You don’t have to be a non-beer drinker to read this!
So you don’t like beer? Well, that’s about to change. Let’s start with your favorite drink— wine, whiskey, gin & tonic, a Cosmo; you might be surprised to find that beer complements a wide variety of beverage characteristics. Chances are, you just haven’t found the right beer style.
Here are a few beer-ginner tips to help you find the right one:
1. Opt for the lightest color beer
Struggling to hang at that beer-centric event, but you don’t want to turn down a perfectly good reason to party? Lighter beers such as Lagers (the PBR of nicer beers) or Pilsners are safe go-tos. Subtle and approachable, they are way easier to throw back than a hoppy IPA for newer beer drinkers.
2. Is it “hoppy”?
Hops, those tiny flower-like plants that grow on vines much like grapes do add flavor and stabilize beer. There are two main categories of hops: bittering hops give beer its bitter quality; finishing hops added at the end of the brewing process give beer complex flavors and a distinct aroma. If you already know this, you are ahead of the game.
When it comes to ordering a “hoppy” beer, there is a level ranging from extremely bitter to mild bitterness. This is called IBU (International Bitterness Units). Ready to order?
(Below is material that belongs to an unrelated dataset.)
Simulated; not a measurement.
{"formula": "Cu2Ga2TeS3", "space_group": "C2", "property": "point defect", "of": {"defect": "Cu vacancy"}, "method": {"name": "HSE06 supercell at one k-point, with the atoms held where r²SCAN left them after a search in PBEsol, and corrected for its size", "program": "VASP 6.6.1, with our DFT code for the band gap and the permittivities, and pydefect 0.10.1 for the correction"}, "notes": ["Charges from +1 to −1 were calculated, in a supercell of 48 atoms whose images lie 10.3 Å apart. There, at one mean-value k-point, away from Γ, VASP relaxed six defect structures with PBEsol, and then, with r²SCAN, the best at each charge that the defect held. A relaxation stops, often at its first step in the second functional, once it is predicted to gain under 4 meV more in the first or 8 meV in the second, and that gain is counted. One that runs out of steps may have up to 50 meV left. The size correction (after Kumagai and Oba) uses a static permittivity of 10.7 to 11.6 by axis.", "A shallow level's depth isn't the hybrid's own, since the model takes its mass and permittivity from the study in r²SCAN.", "The remaining notes are on the crystal's structure and ground state.", "r²SCAN puts Cu's and Ag's filled d levels too high, so such a compound's gap is typically 0.6 to 1.1 eV too narrow, and can close."], "caution": "Some of these results are doubtful; see the notes after them.", "values": {"host_band_gap_eV": 1.77, "stable_charges": [0, -1], "transition_levels": [{"charges": "0/-1", "above_valence_band_eV": 0.05, "below_conduction_band_eV": 1.72, "kind": "shallow acceptor"}]}, "structure": {"cell": {"a": 12.141, "b": 5.484, "c": 5.513, "beta": 116.31}, "sites": [["Cu", "4c", 0.1382, 0, 0.8629], ["Ga", "4c", 0.1301, 0.5417, 0.3961], ["Te", "2a", 0, 0.2593, 0], ["S", "2b", 0, 0.78, 0.5], ["S", "4c", 0.25, 0.2769, 0.746]], "relaxed_in": "r²SCAN", "starting_structure": "a calculated one from the Open Quantum Materials Database"}, "ground_state": {"method": "r²SCAN", "program": "our DFT code", "energy_above_hull_meV_per_atom": 42, "magnetic_order": "none"}, "notes_on_the_results": {"notes": ["VASP then ran HSE06 on two of the defect's structures and on the perfect cell, with the atoms held. Those are the states that were stable in r²SCAN or might become so, and the hybrid hasn't tested any other charge. The valence-band top is the perfect cell's highest level, moved by r²SCAN's step from its k-point to the true top, and the gap of 1.8 eV is HSE06's by our DFT code. These values leave out spin–orbit coupling, which narrows the ground state's gap by 0.02 eV.", "As the Fermi level rises through the gap, the defect's charge goes from 0 to −1. (0/−1) is shallow: no deeper state of its hole was found, and a hydrogen-like model with a calculated band mass of 0.49 free-electron masses binds it by roughly 0.054 eV. No positive state was found to be stable in the gap.", "Counting from the valence-band top, the study from r²SCAN's energies, in the same gap, has (0/−1) shallow, about 0.054 eV from the valence-band top by a hydrogen-like model.", "At a charge of −1, its 3 nearest S (at first 2.31 Å away) move about 0.05 Å outwards, and its nearest Te (at first 2.56 Å away) moves about 0.2 Å inwards.", "In HSE06 some of the charge is in a band at a charge of 0, so that state is left out.", "These further numbers aren't settled. A state at a charge of 0 isn't counted, since some of the charge is in a band. If it is counted, then by HSE06's own states, at 0 and −1, (0/−1) lies 0.03 eV above the valence-band top. The energy of so spread a hole depends on the cell. At its one k-point, the perfect crystal's highest filled level lies 0.23 eV below the valence-band top, and the hole gains up to 0.13 eV by exchange with itself."], "on_the_method": {"known_error": "This sort of defect wasn't checked systematically, but donors' levels deeper than 0.1 eV were 0.3 eV from measured ones on average, and anion vacancies' 0.5 eV."}}, "run_times": {"this_property": ["Our DFT code, r²SCAN single point (8 atoms, 60 k-points): 8 s on 4 vCPUs (AMD EPYC).", "Our DFT code, HSE06 single point with band energies (8 atoms, 5×5×5 k-mesh, bands at 3 k-points): 2.5 min on 16 vCPUs (AMD EPYC).", "Our DFT code, r²SCAN single point with band energies (8 atoms, 128 k-points, bands at 4 k-points): 13 s on 4 vCPUs (AMD EPYC).", "Our DFT code, r²SCAN DFPT Γ-point phonons, permittivity and Born charges with their ground state (8 atoms, 128 k-points, 432-point k-mesh for the density and further k-points of its own for the field's response): 2.4 min on 16 vCPUs (AMD EPYC).", "pydefect, finite-size charge corrections, 6 runs: 2 to 3 s each on 4 vCPUs (AMD EPYC), summing to 13 s.", "Its runs, timed or not, include those on the perfect crystal, and the semilocal search for the defect's structures."]}}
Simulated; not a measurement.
{"title": "Electromigration barriers: the Al antisite with a vacancy in ZrAl", "crystal": {"formula": "ZrAl", "structure": "CrB type", "space group": "Cmcm (63)", "r²SCAN conventional cell's edges in Å, and its angles": [3.369, 10.904, 4.275, 90.0, 90.0, 90.0]}, "method": "Plane-wave PAW DFT in our DFT code, in a periodic cell of 96 sites, at the perfect crystal's lattice at 0 K, with no spin–orbit coupling or zero-point energy. The learned potential PET-MAD proposed the starting structures, and gives none of the values. Structures and vibrations are r²SCAN's, without spin, with 0.25 eV of Gaussian smearing and k-points about 0.24 Å⁻¹ apart. Energies are single points on an interpolated mesh that is three times as fine, extrapolated from 0.15 eV of smearing to none, each with a search for lower electronic and magnetic states at 0.37 Å⁻¹. PBEsol and RPBE take those structures, scaled to their own volumes of the crystal. The smooth cutoff's middle is 360 eV in r²SCAN and 360 eV in the others. Each energy is corrected to zero pressure, by r²SCAN's stress and bulk modulus.", "lab_check": "This method missed its lab check. The main method differed from the measured values of 12 energies of vacancies' formation and migration by 13% on average; 5 elements' activation energies of self-diffusion by 3% on average; 5 elements' diffusion coefficients at high temperatures by a factor of 6.9 on average (all too low); 7 tracers' activation energies in compounds by 25% on average (5 too high); and 4 tracers' diffusion coefficients in compounds by a factor of 110 on average (all too low). Those are in Al, Co, Cu, Mo, MoSi2, Ni2Si, Ni3Al, NiAl, TiAl and W, and we found no firm value for Ru, Rh or Ir. Only the compounds' tracers were outside our limits. Compounds were taken as exactly stoichiometric, though a slight excess of one element can move their energies by more than these misses.", "our_tests": "In r²SCAN, in five or six crystals of high symmetry, cells of over twice the size moved 24 single defects' formation energies by 2% on average (0.13 eV at most), and 10 vacancies' barriers by 2% (0.08 eV). One of those cells' 9 searches for an interstitial missed its lowest form, by 0.2 eV. Denser k-points moved such energies by under 1% on average, and prefactors by up to threefold. A second search, on another potential, repeated 20 of 20 defects' barriers, and VASP's single points differed on 13 by under 1% on average (0.04 eV at most). But across all our crystals, a further search from another seed, which also allowed wider forms, found a form or route over 0.03 eV lower, or a new direction, for 30 of 700 bulk defects (4%). Those were redone, or say so.", "about": "As this defect travels it carries 1 Al atom with it and 2 Zr atoms the other way. A migration barrier is the highest saddle of the lowest route found on which the defect advances without end, over the lowest form that has the same atoms, which needn't lie on that route. How much it carries depends on its number too, so the activation energy adds its formation energy, with atoms taken from or given to the bulk. That is an effective energy at 300 °C, with the chemical potentials that the bulk's single defects set at the exact composition. Rates are from classical harmonic transition-state theory, with the forms in equilibrium with each other, and are poor for barriers under about 0.15 eV. All methods use r²SCAN's vibrations of all the free atoms. Diffusion is that of a walk on the listed hops, with the limiting hop's prefactor for the minor ones. Its count of parallel paths can be threefold off. The temperatures stand for a working chip, an accelerated test and the hottest step in making its wiring, at zero pressure. The current's force isn't calculated here. Lengths are in Å, volumes in Å³, charges in e and moments in μB. Bader charges are rough, and are left out where the program found their basins unstable. In r²SCAN the Al antisite with a vacancy rests as Al vacancy and 2 × Al on Zr's site, which is 0.11 eV lower, and its barrier counts from there.",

Follow these general rules:
IPA: The king of hops in both bitter and aromatic characteristics
Pale Ales: On the fence between extra hoppy and not-so-hoppy, Pale Ales typically feature a milder hop-profile than an IPA
Wheat Beer: Minimal hop flavor and aroma
Malt Beer: Slim to none
3. Pinot over Pale Ale
Most people tend to categorize themselves as a beer or wine drinker. What if I told you you could be both? Hoppy beers aside, if you like fruity wines, then it’s easy to suggest a fruity beer. Commonly found are wheat beers infused with dark fruit flavors like cherries, raspberries, black currant, which are notes also recognized in red wine.
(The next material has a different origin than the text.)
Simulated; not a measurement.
{"material": "amorphous In₅₄Sn₄₆ oxide", "family": "amorphous oxide semiconductors", "design": {"base": "Sn", "second": "In", "second_percent": 54, "third": null, "third_percent": 0, "fourth": null, "fourth_percent": 0}, "nominal_atomic_percent": {"In": 19.78, "O": 63.37, "Sn": 16.85}, "method": "One cell of this glass, which learned potentials quenched from the melt and DFT then relaxed. One cell's values scatter about the glass's. Springs kept the hot anions from pairing. So fast a quench leaves more disorder than a real glass has, and the composition may really crystallise or unmix. VASP then calculated the cells in r²SCAN+rVV10 at one k-point, without spin. A cell counts as relaxed if no force is over 0.15 eV/Å. A learned potential proposes how the ions follow a strain or a field, and directions in which it slides are pinned. That can leave one cell's modulus a fifth too high. The moduli are Voigt's averages, an upper bound. Neighbours are counted within 1.32 times the cation's usual distance to its three nearest anions, and their means are over the cations. The mean bond length averages each kind of bond's median. The formation energy is from the elements' crystals and molecules, whose runs had their own cutoff and k-meshes, with no correction. The electrons' responses are plain r²SCAN's. The spectrum is of independent electrons on a finer mesh, with the empty bands raised by HSE06's shift. Tauc's line is fitted where α is 30,000 to 200,000 per cm, and no gap is given where it ends well below the cells' lowest transitions. The index is at 633 nm, from ε∞ in a finite field, with that spectrum's dispersion.", "check_against_measurements": {"summary": "Against measurements on dense films and bulk glasses of oxides and oxynitrides, this method's mean error, and its root-mean-square error in a change, were: density 1% low and 5% (45 cases); Young's modulus 18% low and 21% (29 cases); index 1% high and 3% (34 cases); dielectric constant κ 3% low and 37% (76 cases); Tauc gap 13% low and 23% (31 cases, and 1 with no value). Over amorphous materials of all sorts, they were 1% high and 2% for 50 bond lengths, and 1% high and 13% for 53 coordination numbers. No formation energy or thermal conductivity was compared.", "properties": {"density": {"bar": "met", "least_change_taken_as_resolved": "12%"}, "Young's modulus": {"bar": "missed, with an error in a change of 21% (23% among films), against a bar of 11% and 64% for predicting no change", "least_change_taken_as_resolved": "26%"}, "refractive index": {"bar": "missed, with an error in a change of 4.1% among films, against a bar of 3.5% and 19% for predicting no change", "least_change_taken_as_resolved": "7%"}, "dielectric constant κ": {"bar": "missed, with an error in a change of 37% (45% among films), against a bar of 15% and 90% for predicting no change", "least_change_taken_as_resolved": "57%"}, "mean bond length": {"bar": "missed, with an error in a change of 2.7% among films, against a bar of 2% and 22% for predicting no change", "least_change_taken_as_resolved": "4%"}, "mean coordination number": {"bar": "missed, with an error in a change of 13% (15% among films), against a bar of 10% and 69% for predicting no change", "least_change_taken_as_resolved": "17%"}}}, "atoms_in_the_cell": {"In": 20, "O": 64, "Sn": 17}, "density_g_per_cm3": 6.798, "youngs_modulus_gpa": 118.522, "mean_coordination": 5.811, "mean_bond_length_angstrom": 2.121, "formation_energy_ev_per_atom": -1.761, "static_dielectric_constant": 17.028, "bulk_modulus_gpa": 114.674, "shear_modulus_gpa": 44.633, "hse06_gap_between_levels_at_gamma_ev": 2.052, "failures": [], "structure_from_the_learned_potential": {"cubic_cell_side_angstrom": 10.936, "positions_angstrom": {"In": [[4.499, 1.114, 8.328], [6.182, 3.393, 3.637], [5.028, 6.069, 1.089], [5.296, 9.687, 6.068], [8.573, 5.763, 4.269], [3.076, 4.818, 9.65], [2.564, 8.861, 2.895], [8.042, 8.074, 2.183], [8.272, 7.71, 7.476], [2.733, 1.134, 5.161], [10.891, 7.671, 5.203], [0.364, 2.468, 0.145], [9.492, 4.851, 7.644], [5.745, 2.243, 0.56], [1.832, 4.692, 4.595], [5.589, 0.088, 3.036], [9.922, 10.772, 7.743], [10.662, 9.539, 0.361], [1.173, 2.302, 7.845], [8.535, 1.222, 2.157]], "O": [[8.945, 6.01, 2.196], [9.095, 7.96, 4.036], [6.898, 0.462, 1.141], [5.732, 3.27, 5.702], [10.423, 1.637, 9.009], [9.277, 6.329, 6.136], [1.644, 3.297, 9.593], [6.112, 0.671, 7.111], [7.148, 5.707, 7.719], [0.867, 7.53, 3.171], [10.067, 2.38, 2.887], [10.669, 4.866, 4.075], [6.947, 5.421, 0.271], [3.661, 7.158, 2.343], [7.321, 3.259, 1.889], [4.823, 2.063, 2.406], [0.975, 0.279, 7.196], [7.046, 1.412, 4.02], [2.616, 0.357, 9.583], [5.244, 8.956, 10.86], [4.814, 4.269, 8.27], [8.242, 0.174, 9.216], [0.263, 9.229, 9.204], [10.681, 7.45, 0.409], [9.661, 10.647, 3.348], [8.664, 4.352, 9.589], [8.261, 3.645, 4.878], [6.895, 8.563, 8.925], [6.473, 5.918, 4.932], [2.023, 4.909, 2.519], [1.746, 9.545, 1.018], [6.296, 7.058, 2.453], [4.806, 7.104, 7.302], [2.89, 8.521, 9.629], [1.862, 6.072, 10.928], [10.007, 6.687, 8.593], [3.996, 8.206, 4.931], [9.073, 2.435, 0.311], [10.611, 0.53, 1.049], [4.807, 4.792, 2.879], [3.101, 1.97, 7.071], [8.835, 0.618, 6.006], [1.728, 8.655, 6.687], [0.696, 1.735, 4.813], [4.152, 3.874, 0.404], [6.531, 2.774, 9.685], [10.672, 4.486, 0.803], [7.066, 9.615, 3.432], [8.22, 2.938, 7.476], [4.181, 9.799, 7.836], [9.761, 9.075, 6.447], [4.508, 0.155, 4.828], [4.043, 10.2, 2.007], [1.793, 1.998, 1.684], [4.839, 6.237, 9.961], [1.328, 6.266, 5.727], [5.146, 0.515, 10.231], [3.83, 5.54, 5.438], [10.92, 3.621, 6.666], [2.982, 3.018, 4.212], [7.158, 8.893, 6.086], [8.488, 9.185, 0.508], [1.793, 10.536, 3.887], [2.163, 6.22, 8.291]], "Sn": [[8.523, 9.816, 4.842], [8.667, 4.46, 0.862], [0.778, 7.126, 9.557], [4.902, 6.701, 3.879], [5.515, 5.095, 6.544], [0.614, 6.1, 1.703], [7.24, 1.912, 6.041], [0.5, 0.788, 2.942], [3.234, 3.344, 2.213], [2.922, 7.089, 6.541], [6.959, 10.077, 10.427], [4.878, 8.078, 9.06], [3.467, 10.144, 0.119], [6.499, 4.81, 9.392], [2.037, 9.865, 8.244], [10.17, 3.069, 4.791], [8.491, 2.215, 9.332]]}}, "structure_relaxed_by_dft": {"cubic_cell_side_angstrom": 10.925, "positions_angstrom": {"In": [[4.53, 1.169, 8.326], [6.18, 3.39, 3.631], [5.017, 6.084, 1.073], [5.3, 9.674, 6.069], [8.566, 5.756, 4.279], [3.074, 4.801, 9.632], [2.562, 8.853, 2.901], [8.031, 8.06, 2.189], [8.272, 7.703, 7.482], [2.727, 1.12, 5.173], [10.883, 7.659, 5.209], [0.363, 2.471, 0.156], [9.504, 4.852, 7.645], [5.736, 2.241, 0.558], [1.816, 4.647, 4.616], [5.583, 0.088, 3.039], [9.926, 10.757, 7.741], [10.637, 9.533, 0.354], [1.178, 2.301, 7.84], [8.523, 1.209, 2.153]], "O": [[8.895, 6.002, 2.202], [9.097, 7.955, 4.038], [6.888, 0.458, 1.131], [5.732, 3.267, 5.698], [10.419, 1.622, 8.993], [9.266, 6.323, 6.144], [1.622, 3.308, 9.587], [6.116, 0.67, 7.096], [7.136, 5.706, 7.715], [0.87, 7.516, 3.179], [10.049, 2.378, 2.882], [10.641, 4.849, 4.08], [6.929, 5.416, 0.267], [3.633, 7.144, 2.325], [7.312, 3.256, 1.882], [4.823, 2.057, 2.409], [0.991, 0.289, 7.152], [7.047, 1.403, 4.016], [2.587, 0.373, 9.583], [5.212, 8.95, 10.842], [4.811, 4.239, 8.255], [8.222, 0.17, 9.209], [0.254, 9.253, 9.185], [10.683, 7.445, 0.409], [9.665, 10.634, 3.345], [8.657, 4.351, 9.585], [8.241, 3.633, 4.884], [6.881, 8.552, 8.919], [6.465, 5.91, 4.914], [2.014, 4.888, 2.541], [1.732, 9.529, 1.019], [6.255, 7.097, 2.441], [4.801, 7.101, 7.282], [2.855, 8.508, 9.607], [1.889, 6.069, 10.919], [10.023, 6.688, 8.597], [3.981, 8.192, 4.917], [9.065, 2.433, 0.313], [10.604, 0.534, 1.041], [4.809, 4.79, 2.861], [3.114, 1.98, 7.074], [8.85, 0.632, 5.997], [1.722, 8.641, 6.683], [0.706, 1.742, 4.799], [4.145, 3.855, 0.39], [6.523, 2.755, 9.661], [10.662, 4.491, 0.816], [7.069, 9.611, 3.433], [8.216, 2.944, 7.471], [4.18, 9.799, 7.837], [9.76, 9.067, 6.451], [4.491, 0.133, 4.824], [4.032, 10.198, 2.005], [1.799, 1.993, 1.685], [4.827, 6.231, 9.933], [1.32, 6.246, 5.721], [5.13, 0.52, 10.221], [3.827, 5.521, 5.426], [10.922, 3.617, 6.661], [3.0, 3.002, 4.218], [7.162, 8.883, 6.087], [8.47, 9.176, 0.509], [1.784, 10.517, 3.89], [2.18, 6.21, 8.273]], "Sn": [[8.527, 9.81, 4.841], [8.654, 4.463, 0.864], [0.814, 7.145, 9.547], [4.879, 6.683, 3.864], [5.514, 5.091, 6.532], [0.648, 6.099, 1.695], [7.243, 1.915, 6.034], [0.505, 0.784, 2.933], [3.238, 3.338, 2.216], [2.917, 7.077, 6.518], [6.944, 10.061, 10.416], [4.858, 8.068, 9.044], [3.443, 10.146, 0.121], [6.49, 4.793, 9.377], [2.041, 9.88, 8.221], [10.146, 3.047, 4.79], [8.493, 2.206, 9.323]]}}, "run_times": ["melt and quench on the learned potential PET-MAD-S 1.6, 6 runs (101 atoms): 7,774 to 11,897 s each on 4 vCPUs (Intel Xeon).", "r²SCAN+rVV10 relaxation in VASP, 6 runs (101 atoms): 590 to 2,194 s each on 16 vCPUs (Intel Xeon).", "r²SCAN response to a field in VASP, 4 runs (101 atoms): 1,513 to 2,432 s each on 16 vCPUs (AMD EPYC, Intel Xeon).", "r²SCAN+rVV10 force constants in VASP, 4 runs (101 atoms): 945 to 1,874 s each on 16 vCPUs (AMD EPYC, Intel Xeon).", "r²SCAN+rVV10 elastic constants in VASP, 6 runs (101 atoms): 1,116 to 2,085 s each on 16 vCPUs (AMD EPYC, Intel Xeon).", "HSE06 levels in VASP, 4 runs (101 atoms): 258 to 405 s each on 16 vCPUs (AMD EPYC, Intel Xeon).", "r²SCAN optical spectrum in VASP, 4 runs (101 atoms): 1,442 to 2,340 s each on 16 vCPUs (AMD EPYC, Intel Xeon)."]}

More of a white wine person? We still have you covered. Try a Saison, which closely resembles the delicate, acidic, balanced flavors of something similar to a Sauvignon Blanc. Still slightly fruity, wine drinkers will find familiarity in the crisp, refreshing taste.
Often considered inferior to wine, take your beer style to the next level with a Lambic. Bottled in Champagne-shaped bottles, wine lovers will take comfort in the luxurious association. A Lambic is beer for wine lovers. Not only is it fruity, but it can also range from sour to sweet with a complexity any wine connoisseur would appreciate.
4. Step aside coffee; this is a job for beer
Surprisingly, coffee is another way to gauge what type of beer a beer-ginner would enjoy. Generally, a coffee drinker will lean toward a beer brewed with coffee— a Stout is just for you. I don’t necessarily mean Guinness. Many Stouts feature lighter, sweeter, more mellow flavors than a Guinness. A Milk Stout, for example, will change your perception of what a stout can be— creamy, sweet, and bursting with notes of roasted chocolate-covered coffee beans.
Perhaps the easiest way to find a beer style is to start with one’s cocktail of choice. Mixology and brewing are of the same nature when it comes to balancing the level of sweetness, bitterness, and how it will feel on the palate.
Whiskey/Bourbon: Looking for the warmth and smoothness of a whiskey? Try sipping on a barrel-aged-beer.
Gin: Spicy and slightly bitter while still maintaining a sense of smoothness, a hoppier beer should do the trick— try a New England IPA.
Vodka: Crisp, cool, and assertive, something like a Belgian Wit might be a good match for a vodka drinker.
Sweet Cocktails: So you like the fruity, sweet drinks that mask the taste of alcohol? Ease the transition with a fruity Lambic.
All in all, don’t worry if you’re not into it. I’m not implying that with the above recommendations non-beer drinkers will convert to the dark side of beer. Rather, if someone enjoys a specific drink, they might find similar things to enjoy with a beer.